Consider the following addition to the program:
\begin{schemedisplay}
langs ;; inspect-storage
(require storage)
(require memory)
(display storage) (newline)
\end{schemedisplay}
When this module is executed, the last line it prints out is
\schemeresult{()}, not \schemeresult{(b a)}, because the
\emph{run-time} instance of the \scheme{storage} module is distinct
from the \emph{compile-time} instance. That is, side-effects do not
cross phases.

Now consider this further addition to the program:
\begin{schemedisplay}
langs ;; more
(require memory)
(remember c)
\end{schemedisplay}
When this module is executed, the last line it prints out is
\schemeresult{(c)}, not \schemeresult{(c b a)}.
%
% This result often surprises macro programmers. Many of them expect the
% final line to be \schemeresult{(c b a)}. It seems to them as if the
% effects in \scheme{memory} occur and are subsequently unwound behind
% their backs. Programming with compile-time side effects can result in
% unexpected behavior---or lack of behavior---unless programmers
% recognize the forgetful nature of the compilation process.
%
The reason that the \scheme{(remember c)} in \scheme{more} prints just
\schemeresult{(c)} is that \scheme{more} was compiled with a fresh
instance of \scheme{storage} (initially the empty list), and because
executing the compile-time part of \scheme{memory} does not change
that value. The variable is updated during \emph{macro expansion};
the side-effects are not present in the compiled form of
\scheme{memory}:
\begin{schemedisplay}
(compiled-module memory
  (require scheme)
  (require (for-syntax storage))
  (define-syntax (remember stx) ELIDED)
  (begin (display '(a)) (newline))
  (begin (display '(b a)) (newline)))
\end{schemedisplay}
\input{fig-module-instances}
Figure~\ref{fig:module-invocations} shows all of the module invocations
involved in compiling and executing the program \scheme|more|. Each box represents
a module invocation, and the text at the bottom of each box indicates
what parts of the module are executed. Each column represents a shared
store; effects in one column are not visible in another column.
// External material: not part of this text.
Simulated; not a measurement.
{"series": "Guests in Ru, on the host's site", "what_changes": "the guest", "about": "These values are gathered from the members' own records, and the series may have further members that aren't given here. A pair of members is compared in the methods that have both. The methods disagree on it if two put it in opposite orders, each by more than any stated margin, and it's otherwise too close to tell if one is within that margin. Signs are counted likewise. A percentage is null where the mean size is within the margin. Agreement between methods doesn't show that they're right.", "quantities": [{"quantity": "the solution energy from the guest's element, with the replaced atom going to its own pure element, in eV", "methods_and_checks": ["Calculated in the DFT code at 0 K, at r²SCAN's structures, which began from a learned potential's search. The other methods are single points. These solution energies haven't been checked against measurements."], "members": [{"member": "Li", "r²SCAN": 1.04, "PBEsol": 1.16, "RPBE": 0.96, "optB86b-vdW": 1.08}, {"member": "Na", "r²SCAN": 3.11, "PBEsol": 3.39, "RPBE": 3.2, "optB86b-vdW": 3.16}, {"member": "Al", "r²SCAN": -0.77, "PBEsol": -0.63, "RPBE": -0.71, "optB86b-vdW": -0.64}, {"member": "Si", "r²SCAN": -0.54, "PBEsol": -0.65, "RPBE": -0.5, "optB86b-vdW": -0.44}, {"member": "Ti", "r²SCAN": -1.18, "PBEsol": -1.06, "RPBE": -1.04, "optB86b-vdW": -1.1}, {"member": "Co", "r²SCAN": 0.59, "PBEsol": 0.38, "RPBE": 0.4, "optB86b-vdW": 0.38}, {"member": "Ni", "r²SCAN": 0.49, "PBEsol": 0.43, "RPBE": 0.38, "optB86b-vdW": 0.4}, {"member": "Cu", "r²SCAN": 0.94, "PBEsol": 0.98, "RPBE": 0.89, "optB86b-vdW": 0.94}, {"member": "Mo", "r²SCAN": -0.24, "PBEsol": -0.26, "RPBE": -0.24, "optB86b-vdW": -0.26}, {"member": "Ag", "r²SCAN": 2.0, "PBEsol": 1.89, "RPBE": 1.93, "optB86b-vdW": 1.87}, {"member": "Hf", "r²SCAN": -0.7, "PBEsol": -0.54, "RPBE": -0.57, "optB86b-vdW": -0.63}, {"member": "W", "r²SCAN": -0.25, "PBEsol": -0.28, "RPBE": -0.27, "optB86b-vdW": -0.28}], "agreement": {"margin": 0.05, "PBEsol against r²SCAN": {"on_each_member's_sign": {"agree": 12, "disagree": 0}, "on_each_pair's_order": {"agree": 62, "disagree": 1, "too_close_to_tell": 3}, "mean_difference": 0.0267, "mean_absolute_difference_as_percent_of_the_mean_size": 11.8, "mean_absolute_difference_in_changes_between_members_as_percent_of_their_mean_size": 11.6}, "RPBE against r²SCAN": {"on_each_member's_sign": {"agree": 12, "disagree": 0}, "on_each_pair's_order": {"agree": 64, "disagree": 0, "too_close_to_tell": 2}, "mean_difference": -0.005, "mean_absolute_difference_as_percent_of_the_mean_size": 8.3, "mean_absolute_difference_in_changes_between_members_as_percent_of_their_mean_size": 8.3}, "optB86b-vdW against r²SCAN": {"on_each_member's_sign": {"agree": 12, "disagree": 0}, "on_each_pair's_order": {"agree": 63, "disagree": 0, "too_close_to_tell": 3}, "mean_difference": -0.000833, "mean_absolute_difference_as_percent_of_the_mean_size": 8.0, "mean_absolute_difference_in_changes_between_members_as_percent_of_their_mean_size": 8.2}}}, {"quantity": "the migration barrier of the guest and a vacancy as a pair, along the easiest direction, in eV", "methods_and_checks": ["Calculated in the DFT code at 0 K, at r²SCAN's structures, which began from a learned potential's search. The other methods are single points. In metals, solutes' activation energies by vacancies were on average 6% off the measured ones, and their differences 74%. That misses our mark for the differences."], "members": [{"member": "Li", "r²SCAN": 1.94, "PBEsol": 2.01, "RPBE": 1.81, "optB86b-vdW": 1.88}, {"member": "Na", "r²SCAN": 2.22, "PBEsol": 2.32, "RPBE": 2.05, "optB86b-vdW": 2.18}, {"member": "Al", "r²SCAN": 2.1, "PBEsol": 2.2, "RPBE": 1.94, "optB86b-vdW": 2.07}, {"member": "Si", "r²SCAN": 1.75, "PBEsol": 1.85, "RPBE": 1.6, "optB86b-vdW": 1.74}, {"member": "Ti", "r²SCAN": 2.28, "PBEsol": 2.34, "RPBE": 2.11, "optB86b-vdW": 2.2}, {"member": "Co", "r²SCAN": 2.01, "PBEsol": 2.13, "RPBE": 1.91, "optB86b-vdW": 2.03}, {"member": "Ni", "r²SCAN": 2.05, "PBEsol": 2.11, "RPBE": 1.91, "optB86b-vdW": 2.02}, {"member": "Cu", "r²SCAN": 2.09, "PBEsol": 2.17, "RPBE": 1.95, "optB86b-vdW": 2.06}, {"member": "Mo", "r²SCAN": 2.33, "PBEsol": 2.4, "RPBE": 2.13, "optB86b-vdW": 2.27}, {"member": "Ru (the host's own)", "r²SCAN": 2.34, "PBEsol": 2.41, "RPBE": 2.15, "optB86b-vdW": 2.29}, {"member": "Ag", "r²SCAN": 2.32, "PBEsol": 2.4, "RPBE": 2.12, "optB86b-vdW": 2.28}, {"member": "Hf", "r²SCAN": 2.28, "PBEsol": 2.36, "RPBE": 2.09, "optB86b-vdW": 2.22}, {"member": "W", "r²SCAN": 2.34, "PBEsol": 2.42, "RPBE": 2.14, "optB86b-vdW": 2.28}], "agreement": {"margin": 0.05, "PBEsol against r²SCAN": {"on_each_member's_sign": {"agree": 13, "disagree": 0}, "on_each_pair's_order": {"agree": 59, "disagree": 0, "too_close_to_tell": 19}, "mean_difference": 0.0823, "mean_absolute_difference_as_percent_of_the_mean_size": 3.8, "mean_absolute_difference_in_changes_between_members_as_percent_of_their_mean_size": 9.6}, "RPBE against r²SCAN": {"on_each_member's_sign": {"agree": 13, "disagree": 0}, "on_each_pair's_order": {"agree": 57, "disagree": 0, "too_close_to_tell": 21}, "mean_difference": -0.165, "mean_absolute_difference_as_percent_of_the_mean_size": 7.6, "mean_absolute_difference_in_changes_between_members_as_percent_of_their_mean_size": 17.5}, "optB86b-vdW against r²SCAN": {"on_each_member's_sign": {"agree": 13, "disagree": 0}, "on_each_pair's_order": {"agree": 59, "disagree": 0, "too_close_to_tell": 19}, "mean_difference": -0.0408, "mean_absolute_difference_as_percent_of_the_mean_size": 2.0, "mean_absolute_difference_in_changes_between_members_as_percent_of_their_mean_size": 13.8}}}, {"quantity": "the activation energy with equilibrium vacancies, in eV", "methods_and_checks": ["Calculated in the DFT code at 0 K, at r²SCAN's structures, which began from a learned potential's search. The other methods are single points. In metals, solutes' activation energies by vacancies were on average 6% off the measured ones, and their differences 74%. That misses our mark for the differences."], "members": [{"member": "Li", "r²SCAN": 4.56, "PBEsol": 4.83, "RPBE": 4.25, "optB86b-vdW": 4.61}, {"member": "Na", "r²SCAN": 4.55, "PBEsol": 4.84, "RPBE": 4.19, "optB86b-vdW": 4.62}, {"member": "Al", "r²SCAN": 4.71, "PBEsol": 4.98, "RPBE": 4.37, "optB86b-vdW": 4.75}, {"member": "Si", "r²SCAN": 4.26, "PBEsol": 4.56, "RPBE": 3.94, "optB86b-vdW": 4.34}, {"member": "Ti", "r²SCAN": 5.01, "PBEsol": 5.29, "RPBE": 4.66, "optB86b-vdW": 5.04}, {"member": "Co", "r²SCAN": 4.71, "PBEsol": 5.06, "RPBE": 4.46, "optB86b-vdW": 4.86}, {"member": "Ni", "r²SCAN": 4.72, "PBEsol": 5.0, "RPBE": 4.42, "optB86b-vdW": 4.81}, {"member": "Cu", "r²SCAN": 4.67, "PBEsol": 4.96, "RPBE": 4.37, "optB86b-vdW": 4.76}, {"member": "Mo", "r²SCAN": 5.13, "PBEsol": 5.43, "RPBE": 4.77, "optB86b-vdW": 5.18}, {"member": "Ru (the host's own)", "r²SCAN": 5.16, "PBEsol": 5.45, "RPBE": 4.79, "optB86b-vdW": 5.23}, {"member": "Ag", "r²SCAN": 4.71, "PBEsol": 5.01, "RPBE": 4.36, "optB86b-vdW": 4.8}, {"member": "Hf", "r²SCAN": 4.75, "PBEsol": 5.02, "RPBE": 4.39, "optB86b-vdW": 4.79}, {"member": "W", "r²SCAN": 5.15, "PBEsol": 5.45, "RPBE": 4.78, "optB86b-vdW": 5.2}], "agreement": {"margin": 0.05, "PBEsol against r²SCAN": {"on_each_member's_sign": {"agree": 13, "disagree": 0}, "on_each_pair's_order": {"agree": 60, "disagree": 0, "too_close_to_tell": 18}, "mean_difference": 0.292, "mean_absolute_difference_as_percent_of_the_mean_size": 6.1, "mean_absolute_difference_in_changes_between_members_as_percent_of_their_mean_size": 7.2}, "RPBE against r²SCAN": {"on_each_member's_sign": {"agree": 13, "disagree": 0}, "on_each_pair's_order": {"agree": 59, "disagree": 0, "too_close_to_tell": 19}, "mean_difference": -0.334, "mean_absolute_difference_as_percent_of_the_mean_size": 7.0, "mean_absolute_difference_in_changes_between_members_as_percent_of_their_mean_size": 13.1}, "optB86b-vdW against r²SCAN": {"on_each_member's_sign": {"agree": 13, "disagree": 0}, "on_each_pair's_order": {"agree": 59, "disagree": 0, "too_close_to_tell": 19}, "mean_difference": 0.0692, "mean_absolute_difference_as_percent_of_the_mean_size": 1.4, "mean_absolute_difference_in_changes_between_members_as_percent_of_their_mean_size": 11.6}}}, {"quantity": "the binding energy of the lowest pair of the guest and a vacancy, positive where they attract, in eV", "methods_and_checks": ["Calculated in the DFT code at 0 K, at r²SCAN's structures, which began from a learned potential's search. The other methods are single points. In metals, solutes' activation energies by vacancies were on average 6% off the measured ones, and their differences 74%. That misses our mark for the differences."], "members": [{"member": "Li", "r²SCAN": 0.2, "PBEsol": 0.22, "RPBE": 0.2, "optB86b-vdW": 0.21}, {"member": "Na", "r²SCAN": 0.48, "PBEsol": 0.52, "RPBE": 0.5, "optB86b-vdW": 0.49}, {"member": "Al", "r²SCAN": 0.22, "PBEsol": 0.26, "RPBE": 0.22, "optB86b-vdW": 0.25}, {"member": "Si", "r²SCAN": 0.31, "PBEsol": 0.33, "RPBE": 0.3, "optB86b-vdW": 0.33}, {"member": "Ti", "r²SCAN": 0.08, "PBEsol": 0.1, "RPBE": 0.1, "optB86b-vdW": 0.1}, {"member": "Co", "r²SCAN": 0.11, "PBEsol": 0.11, "RPBE": 0.1, "optB86b-vdW": 0.11}, {"member": "Ni", "r²SCAN": 0.15, "PBEsol": 0.15, "RPBE": 0.13, "optB86b-vdW": 0.14}, {"member": "Cu", "r²SCAN": 0.23, "PBEsol": 0.25, "RPBE": 0.23, "optB86b-vdW": 0.23}, {"member": "Mo", "r²SCAN": 0.02, "PBEsol": 0.02, "RPBE": 0.01, "optB86b-vdW": 0.02}, {"member": "Ag", "r²SCAN": 0.43, "PBEsol": 0.43, "RPBE": 0.41, "optB86b-vdW": 0.41}, {"member": "Hf", "r²SCAN": 0.35, "PBEsol": 0.38, "RPBE": 0.35, "optB86b-vdW": 0.36}, {"member": "W", "r²SCAN": 0.01, "PBEsol": 0.01, "RPBE": 0.01, "optB86b-vdW": 0.01}], "agreement": {"margin": 0.05, "PBEsol against r²SCAN": {"on_each_member's_sign": {"agree": 10, "disagree": 0, "too_close_to_tell": 2}, "on_each_pair's_order": {"agree": 55, "disagree": 0, "too_close_to_tell": 11}, "mean_difference": 0.0158, "mean_absolute_difference_as_percent_of_the_mean_size": 7.3, "mean_absolute_difference_in_changes_between_members_as_percent_of_their_mean_size": 9.7}, "RPBE against r²SCAN": {"on_each_member's_sign": {"agree": 10, "disagree": 0, "too_close_to_tell": 2}, "on_each_pair's_order": {"agree": 56, "disagree": 0, "too_close_to_tell": 10}, "mean_difference": -0.0025, "mean_absolute_difference_as_percent_of_the_mean_size": 4.2, "mean_absolute_difference_in_changes_between_members_as_percent_of_their_mean_size": 7.9}, "optB86b-vdW against r²SCAN": {"on_each_member's_sign": {"agree": 10, "disagree": 0, "too_close_to_tell": 2}, "on_each_pair's_order": {"agree": 55, "disagree": 0, "too_close_to_tell": 11}, "mean_difference": 0.00583, "mean_absolute_difference_as_percent_of_the_mean_size": 5.0, "mean_absolute_difference_in_changes_between_members_as_percent_of_their_mean_size": 8.7}}}]}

The furthest left column simply represents the compilation of
\scheme|storage|---this module has no \scheme|for-syntax|
dependencies, and so its compilation triggers no computation in other
modules.  The second column is the compilation of \scheme|memory|,
which requires first running the compile-time portions of the
\scheme|storage| module, since \scheme|memory| requires
\scheme|storage| \scheme|for-syntax|,
then expanding any macros in the \scheme|memory| module. The first two
columns are performed since \scheme|storage| and \scheme|memory| are
both dependencies of \scheme|more|.
Third, the \scheme|more| module is compiled.  This requires running
the compile-time portion of \scheme|memory| (which is
\scheme|require|d by \scheme|more|) and therefore the compile- and run-time
portions of \scheme|storage| (which is \scheme|require|d
\scheme|for-syntax| by \scheme|memory|).  Finally, the fourth column
is the final runtime, which invokes both the compile- and run-time
portions of \scheme|more| and \scheme|memory|, as well as
\scheme|storage|.

\subsection{Persistent effects}
\label{sect:syntax:persistent}

The compilation rules of the module system require the development of
 a design pattern for expressing persistent effects.
%
Since compile-time side effects are transient, only the code in the compiled
module is permanent. Thus, the way to express a persistent effect is
to make it part of the module:
\begin{schemedisplay}
langs ;; memory.v2
(require (for-syntax storage))
(define-syntax (storage-now stx)
  (syntax-case stx ()
    [(storage-here)
     (with-syntax ([syms storage])
       #'(quote syms))]))
(define-syntax (remember stx)
  (syntax-case stx ()
    [(remember sym)
     #'(begin (define-syntax _ (add! (quote sym)))
	      (display (storage-now))
	      (newline))]))
(remember a)
(remember b)
\end{schemedisplay}
The effect of adding new symbols to the \scheme|storage| variable
 is not executed within the macro, but the macro expander
executes the resulting \scheme{define-syntax} form when it continues
expanding the module body, so the effect of the first addition to the
list still occurs before the second \scheme{remember} is
expanded. This version introduces a helper macro,
\scheme{storage-now}, to retrieve the value of \scheme{storage} after
the update.

Since the compile-time part of a compiled module includes all of the
macro definitions, the side-effect is preserved:
\begin{schemedisplay}
(compiled-module memory.v2
  (require scheme)
  (require (for-syntax storage))
  (define-syntax (storage-now stx) ELIDED)
  (define-syntax (remember stx) ELIDED)
  (define-syntax _1 (add! 'a))
  (display '(a)) (newline)
  (define-syntax _2 (add! 'b))
  (display '(b a)) (newline))
\end{schemedisplay}
The calls to \scheme{add!} are executed whenever
\scheme{memory} is required for the compilation of another
module. Thus they are executed when \scheme{more.v2} is compiled
(refer back to Figure~\ref{fig:module-invocations}), so the storage is
already set to \scheme{(b a)} when the use of \scheme{remember} in
\scheme{more} is expanded. Thus, executing the new version of
the program prints \scheme{(c b a)}.

As a matter of readability, the \scheme{begin-for-syntax} form
accomplishes the same effect as the awkward use of
\scheme{define-syntax} with a throw-away name. Using
\scheme{begin-for-syntax} also explicitly signals the programmer's
intent to generate an expression that creates a persistent effect.

%In summary:
%\begin{itemize}
%\item Persistent effects must be part of the compiled module.
%\item \scheme{require} forms indicate dependence, not just the import
%  of names.
%\item There is no way for one module to affect another module that
%  doesn't depend on it.
%\end{itemize}
\end{schemeregion}